Almost half of UK growers plan to walk away from a key industry audit scheme, claiming new standards have made it “unworkable”.

The new proposed rules from the Supplier Ethical Data Exchange (Sedex) will require farming and growing businesses to pay for the recruitment and transportation fees of the seasonal workers they employ. 

Sedex is a standard that is widely backed by all major UK supermarkets, who demand growers are signed up to the scheme before their products are listed. 

The standards scheme announced in April that its new SMETA 7.0 audit would come into force tomorrow (10 September).

The new standard will require farming and growing businesses to pay for the recruitment and transportation fees of the seasonal workers they employ in a so-called ‘employer pays principle’ and could cost the industry an additional £90m per year.

But in response to the proposals, a new survey from the British Growers Association found that 46% of all respondents said they intended to either resign from Sedex or sign up to an alternative ethical audit.
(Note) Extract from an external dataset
Computed values

Calculations on ZrNbGaC (#187) with DFT-r2SCAN yield a formation energy per atom of -0.75 eV per atom. Calculations on In3Ga4Sb7 (#160) with DFT-r2SCAN yield a formation energy per atom of -0.21 eV per atom. With rSCAN, we obtain for WSi5C6 (#156) (remark: doubtful: it includes the strain energy of another functional's geometry) a formation energy per atom of -0.12 eV per atom. Calculations on CaMgIn2I6 (Pm) with r2SCAN+rVV10 yield a formation energy per atom of -1.32 eV per atom. With DFT-PBEsol, we obtain for ZrMo3CN3 (#156) a formation energy per atom of -0.70 eV per atom. With DFT (LDA), we obtain for BaRaPdO3 (#15) (remark: doubtful: it includes the strain energy of another functional's geometry) a formation energy per atom of -2.25 eV per atom. With OFR2, we obtain for VPtSSe3 (#6) (remark: doubtful: it includes the strain energy of another functional's geometry) a formation energy per atom of -0.60 eV per atom. With MACE-MPA-0 (machine-learned potential), we obtain for BaSr2Ga3Sn3H3 (R3) a formation energy per atom of -0.51 eV per atom. With r2SCAN+D4, we obtain for Zn7Se5Te2 (#160) (remark: doubtful: it includes the strain energy of another functional's geometry) a formation energy per atom of -0.73 eV per atom. With optB88-vdW, we obtain for ZnCd3SSe2Te (#8) (remark: doubtful: it includes the strain energy of another functional's geometry) a formation energy per atom of -0.60 eV per atom. Calculations on MgZn3Te4 (Pm) with DFT-r2SCAN yield a formation energy per atom of -0.67 eV per atom. With DFT-r2SCAN, we obtain for In2AlP3 (#156) a formation energy per atom of -0.47 eV per atom. With mBEEF, we obtain for ZrAuZn4 (#191) (remark: doubtful: it includes the strain energy of another functional's geometry) a formation energy per atom of -0.32 eV per atom. Calculations on BaAl2Te4 (#97) with BEEF-vdW yield a formation energy per atom of -0.91 eV per atom. With rVV10, we obtain for ZrSeS (#8) a formation energy per atom of -1.50 eV per atom. Calculations on MoZr3Nb2N6 (#187) with DFT-PBEsol yield a formation energy per atom of -1.40 eV per atom. With DFT-PBEsol, we obtain for Fe2Co2Al (#166) a formation energy per atom of -0.24 eV per atom. Calculations on LaNiSn (#194) with PET-OMat-S (machine-learned potential) yield a formation energy per atom of -0.59 eV per atom. Calculations on Li2CdSnTeSe3 (Cm) with AM05 (remark: doubtful: it includes the strain energy of another functional's geometry) yield a formation energy per atom of -0.69 eV per atom. Calculations on AgBS2 (#122) with LAK yield a formation energy per atom of -0.38 eV per atom. Calculations on GaAlNP (P3m1) with DFT (LDA) yield a formation energy per atom of -0.66 eV per atom. Calculations on Zr4TiZn (#123) with r2SCAN+SOC yield a formation energy per atom of -0.05 eV per atom. Calculations on BaGd2O3 (C2/m) with optPBE-vdW yield a formation energy per atom of -3.00 eV per atom. Calculations on Sc2ZnAl3 (#194) with PET-OMAD-S (machine-learned potential) yield a formation energy per atom of -0.46 eV per atom. Calculations on Al2LaInSi (I4mm) with SCAN (remark: doubtful: it includes the strain energy of another functional's geometry) yield a formation energy per atom of -0.38 eV per atom. With DFT (LDA), we obtain for Lu2TeSeH2 (#187) (SL with (m, n) = (1, 1)) a formation energy per atom of -1.33 eV per atom. With MACE-MPA-0 (machine-learned potential), we obtain for Nb4W3Mo2 (#164) a formation energy per atom of -0.09 eV per atom. Calculations on GaAl4N3As2 (R3m) with DFT-PBEsol yield a formation energy per atom of -0.73 eV per atom. With optB88-vdW, we obtain for ZrRhPtPd (#47) a formation energy per atom of -0.91 eV per atom. With rVV10, we obtain for PN2Br5 (#1) a formation energy per atom of -0.42 eV per atom. Calculations on Zn5S3Te2 (#5) with SOGGA11 yield a formation energy per atom of -0.51 eV per atom. With PET-MAD-S 1.6 (machine-learned potential), we obtain for Ga4P2AsSb (#25) a formation energy per atom of -0.38 eV per atom.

Just 37% of respondents said they intended to continue with Sedex membership and use SMETA 7.0.

Additionally, some 84% of respondents said they had not been consulted about the SMETA changes.

Growers are often required to complete ethical audits as part of their retail supply contracts. In some cases, failure to meet a standard could result in a loss of contract.

Read more: Sedex to press ahead with controversial new seasonal worker auditing requirements

“We knew there were serious concerns among growers,” said Jack Ward, CEO of the BGA. “But this survey has given the clearest indication yet of what growers may do in the face of several unworkable changes to this audit.”

Ward said that until a Defra-funded impact assessment on the employer pays principle had reported is findings “there is no place for this new SMETA standard”.

“UK growers follow some of the strictest ethical standards in the world,” said Ward.

As part of the survey, growers expressed specific concerns with the standard. “What is to stop a new employee from leaving and going elsewhere to work?” after one employer had paid for their travel and visas, asked one.

Another added that it was expected to cost its small farm £3,500, arguing it was “a picture in time of an employer’s administration” rather than providing real protection for workers.

“This proposal threatens to end the viability of produce production in the UK, at a time when we should be striving to produce more,” said one grower.

Read more: Growers brace for up to £90m in additional seasonal worker costs

However, human rights organisations have welcomed the changes to protect workers from exploitation in the supply chain.

“There is a desperate need to address recruitment and migration costs in the agriculture industry,” said Kate Roberts, Focus on Labour Exploitation head of policy. “Expecting workers to pay these costs already contradicts international standards; workers should not pay to work, and workers who arrive in the UK already in debt are at particular risk of exploitation.

“The UK needs to catch up; real transparency about these costs is a step in the right direction.”

It comes as Worker Support Centre has called on the UK and Scottish governments to clarify laws regarding worker accommodation following an investigation from ITN that revealed seasonal workers on British farms were given substandard accommodation and “unacceptable” living conditions.

The organisation has urged the governments to provide a minimum standard for accommodation, which it can be inspected against and held to.

WSC said it had seen an increase in workers raising issues this year and many focused on problems related to poor housing standards – including damp, black mould, cold and draughts, broken furniture and extremely cramped conditions.

“The way this visa has been designed leaves workers highly dependent on their employer, for their status, pay, housing and employment,” said Caroline Robinson, executive director at WSC. “It is now incumbent on government to take action, to review the situation for workers to ensure they are legally entitled to a minimum standard of accommodation and to set about enforcing it.”